4.6 Page-fault exceptions

Xv6’s response to exceptions is quite boring: if an exception happens in user space, the kernel kills the faulting process. If an exception happens in the kernel, the kernel panics. Real operating systems often respond in much more interesting ways.

As an example, many kernels use page faults to implement copy-on-write (COW) fork. To explain copy-on-write fork, consider xv6’s fork, described in Chapter 3. fork causes the child’s initial memory content to be the same as the parent’s at the time of the fork. Xv6 implements fork with uvmcopy (kernel/vm.c:313), which allocates physical memory for the child and copies the parent’s memory into it. It would be more efficient if the child and parent could share the parent’s physical memory. A straightforward implementation of this would not work, however, since it would cause the parent and child to disrupt each other’s execution with their writes to the shared stack and heap.

Parent and child can safely share physical memory by appropriate use of page-table permissions and page faults. The CPU raises a page-fault exception when a virtual address is used that has no mapping in the page table, or has a mapping whose PTE_V flag is clear, or a mapping whose permission bits (PTE_R, PTE_W, PTE_X, PTE_U) forbid the operation being attempted. RISC-V distinguishes three kinds of page fault: load page faults (caused by load instructions), store page faults (caused by store instructions), and instruction page faults (caused by fetches of instructions to be executed). The scause register indicates the type of the page fault and the stval register contains the address that couldn’t be translated.

The basic plan in COW fork is for the parent and child to initially share all physical pages, but for each to map them read-only (with the PTE_W flag clear). Parent and child can read from the shared physical memory. If either writes a given page, the RISC-V CPU raises a page-fault exception. The kernel’s trap handler responds by allocating a new page of physical memory and copying into it the physical page that the faulted address maps to. The kernel changes the relevant PTE in the faulting process’s page table to point to the copy and to allow writes as well as reads, and then resumes the faulting process at the instruction that caused the fault. Because the PTE now allows writes, the re-executed instruction will execute without a fault. Copy-on-write requires book-keeping to help decide when physical pages can be freed, since each page can be referenced by a varying number of page tables depending on the history of forks, page faults, execs, and exits. This book-keeping allows an important optimization: if a process incurs a store page fault and the physical page is only referred to from that process’s page table, no copy is needed.

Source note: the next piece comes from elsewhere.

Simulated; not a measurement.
{"formula": "V3NiGa4", "space_group": "Pmn2_1", "property": "relaxed structure and formation energy", "method": {"name": "r²SCAN", "program": "dft", "known_error": "On magnetic metals in our tests, it missed measured formation enthalpies by 0.08 eV per atom and volumes by 2% on average. Its competing phases and elements may have used any of our builds. Put on one zero, their energies agreed within 0.13 meV per atom in nine of ten, but about one magnetic run in fifty ended in another state."}, "notes": ["A learned potential took the relaxation's first steps, and DFT finished it. No distortion of lower symmetry was looked for, except any that an order of spins or orbitals brings, so the crystal may be unstable against one.", "The hull is built from a list of measured and predicted phases of these elements, in the same method. Most of those were relaxed by a learned potential and then loosely by DFT, which in a few left the potential's cell as it was.", "In our tests the cohesive energies of 22 transition metals missed by 0.4 eV per atom on average, and a compound carries its elements' errors in proportion.", "The states at the Fermi level are averaged over about 0.1 eV.", "A label such as V1 counts that element's sites, in the structure's order.", "The formation energy is relative to bcc V, ferromagnetic fcc Ni and α-Ga.", "Our list of phases has no other structure of this formula, so none was compared.", "r²SCAN's large moments on V made several metals' volumes over 5% too large in our tests."], "caution": "Some of these results are doubtful; see the notes after them.", "structure": {"cell": {"a": 8.532, "b": 5.255, "c": 4.952}, "sites": [["V", "2a", 0, 0.1714, 0], ["V", "4b", 0.2422, 0.6189, 0.3039], ["Ni", "2a", 0, 0.9046, 0.4571], ["Ga", "2a", 0, 0.3846, 0.5131], ["Ga", "2a", 0, 0.6575, 0.9842], ["Ga", "4b", 0.239, 0.8832, 0.7772]], "relaxed_in": "r²SCAN", "before_relaxation": {"source": "a calculated one from the Alexandria database", "space_group": "Pmn2_1", "cell": {"a": 8.495, "b": 5.276, "c": 4.995}, "sites": [["V", "2a", 0, 0.1789, 0], ["V", "4b", 0.2441, 0.6189, 0.3095], ["Ni", "2a", 0, 0.8929, 0.4412], ["Ga", "2a", 0, 0.3789, 0.5154], ["Ga", "2a", 0, 0.6596, 0.9874], ["Ga", "4b", 0.2381, 0.884, 0.7756]]}}, "values": {"formation_energy_eV_per_atom": -0.239, "energy_above_hull_meV_per_atom": 98, "cohesive_energy_eV_per_atom": 3.99, "band_gap_eV": 0.0, "states_at_fermi_level_per_eV_per_atom": 0.38, "unenhanced_sommerfeld_coefficient_mJ_per_K2_per_mol_of_atoms": 0.91, "density_g_per_cm3": 7.34, "volume_Å3_per_atom": 13.88, "magnetic_order": "antiferromagnetic", "kind_of_order_is_decided_in_this_method": true, "net_moment_μB_per_formula_unit": 0.0, "dimensions_of_bonding": 3, "is_polar": true, "nearest_neighbours_Å": {"Ni–Ga": 2.54, "V–Ga": 2.56, "Ga–Ga": 2.57}, "neighbours": {"V1": "8 Ga at 2.56 to 2.78 Å, 2 V at 2.65 Å and 2 Ni at 2.66 and 3.03 Å", "V2": "8 Ga at 2.61 to 2.96 Å, 3 V (1 at 2.65 and 2 at 2.78 Å) and 1 Ni at 2.66 Å [anticuboctahedron]", "Ni": "8 Ga at 2.54 to 2.92 Å and 4 V (3 at 2.66 and 1 at 3.03 Å) [anticuboctahedron]", "Ga1": "2 Ni at 2.54 and 2.75 Å, 6 V at 2.62 to 2.78 Å and 4 Ga (1 at 2.74, 2 at 2.88 and 1 at 2.99 Å) [anticuboctahedron]", "Ga2": "6 V at 2.56 to 2.78 Å, 4 Ga (2 at 2.57, 1 at 2.74 and 1 at 2.99 Å) and 2 Ni at 2.68 and 2.92 Å [anticuboctahedron]", "Ga3": "4 Ga (1 at 2.57, 2 at 2.77 and 1 at 2.88 Å), 2 Ni at 2.59 and 2.65 Å and 6 V at 2.62 to 2.96 Å [anticuboctahedron]"}, "lowest_mixture_of_other_formulas": [{"formula": "VGa", "space_group": "P4/mmm", "share_of_atoms": 0.562, "formation_energy_eV_per_atom": -0.301, "structure_is_by_analogy": true}, {"formula": "Ni2Ga3", "space_group": "P-3m1", "share_of_atoms": 0.312, "formation_energy_eV_per_atom": -0.426, "structure_is_from": "the Materials Project"}, {"formula": "V3Ga", "space_group": "Fm-3m", "share_of_atoms": 0.125, "formation_energy_eV_per_atom": -0.278, "structure_is_from": "our own calculations"}], "energy_above_that_mixture_meV_per_atom": 98}, "notes_on_the_results": {"notes": ["Only some starts reach its moments, and DFT often gives such a metal moments that the real one lacks, so this one's may not be real."]}, "run_times": {"relaxation_and_ground_state": ["The learned potential PET-OMat, first guess at the structure, which DFT may not use (16 atoms): 8 s on 4 vCPUs (Intel Xeon).", "r²SCAN single point, 2 runs (16 atoms): 31 s (192 k-points, light settings) and 56 s (48 k-points, spin-polarised) on 4 vCPUs (Intel Xeon).", "r²SCAN single point, 28 runs: from 18 s (16 atoms, 192 k-points, spin-polarised, light settings) to 2.2 min (32 atoms, 96 k-points, spin-polarised, light settings) on 16 vCPUs, summing to 25 min.", "r²SCAN relaxation, 4 runs: from 38 s (16 atoms, 180 k-points, 8 steps) to 3.1 min (16 atoms, 180 k-points, spin-polarised, 10 steps) on 16 vCPUs (Intel Xeon), summing to 8.2 min.", "r²SCAN single point (16 atoms, 192 k-points, spin-polarised, light settings): 3.6 min on 16 vCPUs (Intel Xeon).", "r²SCAN single point (16 atoms, 48 k-points, spin-polarised): 3.8 min on 4 vCPUs (Intel Xeon).", "r²SCAN single point with band energies (32 atoms, 200 k-points, bands at 116 k-points, spin-polarised): 3.3 min on 16 vCPUs (Intel Xeon).", "Together these used 11 vCPU-hours."]}}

Copy-on-write makes fork faster, since fork need not copy memory. Some of the memory will have to be copied later, when written, but it’s often the case that most of the memory never has to be copied. A common example is fork followed by exec: a few pages may be written after the fork, but then the child’s exec releases the bulk of the memory inherited from the parent. Copy-on-write fork eliminates the need to ever copy this memory. Furthermore, COW fork is transparent: no modifications to applications are necessary for them to benefit.

The combination of page tables and page faults opens up a wide range of interesting possibilities in addition to COW fork. Another widely-used feature is called lazy allocation, which has two parts. First, when an application asks for more memory by calling sbrk, the kernel notes the increase in size, but does not allocate physical memory and does not create PTEs for the new range of virtual addresses. Second, on a page fault on one of those new addresses, the kernel allocates a page of physical memory and maps it into the page table. Like COW fork, the kernel can implement lazy allocation transparently to applications.

Since applications often ask for more memory than they need, lazy allocation is a win: the kernel doesn’t have to do any work at all for pages that the application never uses. Furthermore, if the application is asking to grow the address space by a lot, then sbrk without lazy allocation is expensive: if an application asks for a gigabyte of memory, the kernel has to allocate and zero 262,144 4096-byte pages. Lazy allocation allows this cost to be spread over time. On the other hand, lazy allocation incurs the extra overhead of page faults, which involve a user/kernel transition. Operating systems can reduce this cost by allocating a batch of consecutive pages per page fault instead of one page and by specializing the kernel entry/exit code for such page-faults.

Yet another widely-used feature that exploits page faults is demand paging. In exec, xv6 loads all of an application’s text and data into memory before starting the application. Since applications can be large and reading from disk takes time, this startup cost can be noticeable to users. To decrease startup time, a modern kernel doesn’t initially load the executable file into memory, but just creates the user page table with all PTEs marked invalid. The kernel starts the program running; each time the program uses a page for the first time, a page fault occurs, and in response the kernel reads the content of the page from disk and maps it into the user address space. Like COW fork and lazy allocation, the kernel can implement this feature transparently to applications.

The programs running on a computer may need more memory than the computer has RAM. To cope gracefully, the operating system may implement paging to disk. The idea is to store only a fraction of user pages in RAM, and to store the rest on disk in a paging area. The kernel marks PTEs that correspond to memory stored in the paging area (and thus not in RAM) as invalid. If an application tries to use one of the pages that has been paged out to disk, the application will incur a page fault, and the page must be paged in: the kernel trap handler will allocate a page of physical RAM, read the page from disk into the RAM, and modify the relevant PTE to point to the RAM.

What happens if a page needs to be paged in, but there is no free physical RAM? In that case, the kernel must first free a physical page by paging it out or evicting it to the paging area on disk, and marking the PTEs referring to that physical page as invalid. Eviction is expensive, so paging performs best if it’s infrequent: if applications use only a subset of their memory pages and the union of the subsets fits in RAM. This property is often referred to as having good locality of reference. As with many virtual memory techniques, kernels usually implement paging to disk in a way that’s transparent to applications.

Computers often operate with little or no free physical memory, regardless of how much RAM the hardware provides. For example, cloud providers multiplex many customers on a single machine to use their hardware cost-effectively. As another example, users run many applications on smart phones in a small amount of physical memory. In such settings allocating a page may require first evicting an existing page. Thus, when free physical memory is scarce, allocation is expensive.

Lazy allocation and demand paging are particularly advantageous when free memory is scarce and programs actively use only a fraction of their allocated memory. These techniques can also avoid the work wasted when a page is allocated or loaded but either never used or evicted before it can be used.

Other features that combine paging and page-fault exceptions include automatically extending stacks and memory-mapped files, which are files that a program mapped into its address space using the mmap system call so that the program can read and write them using load and store instructions.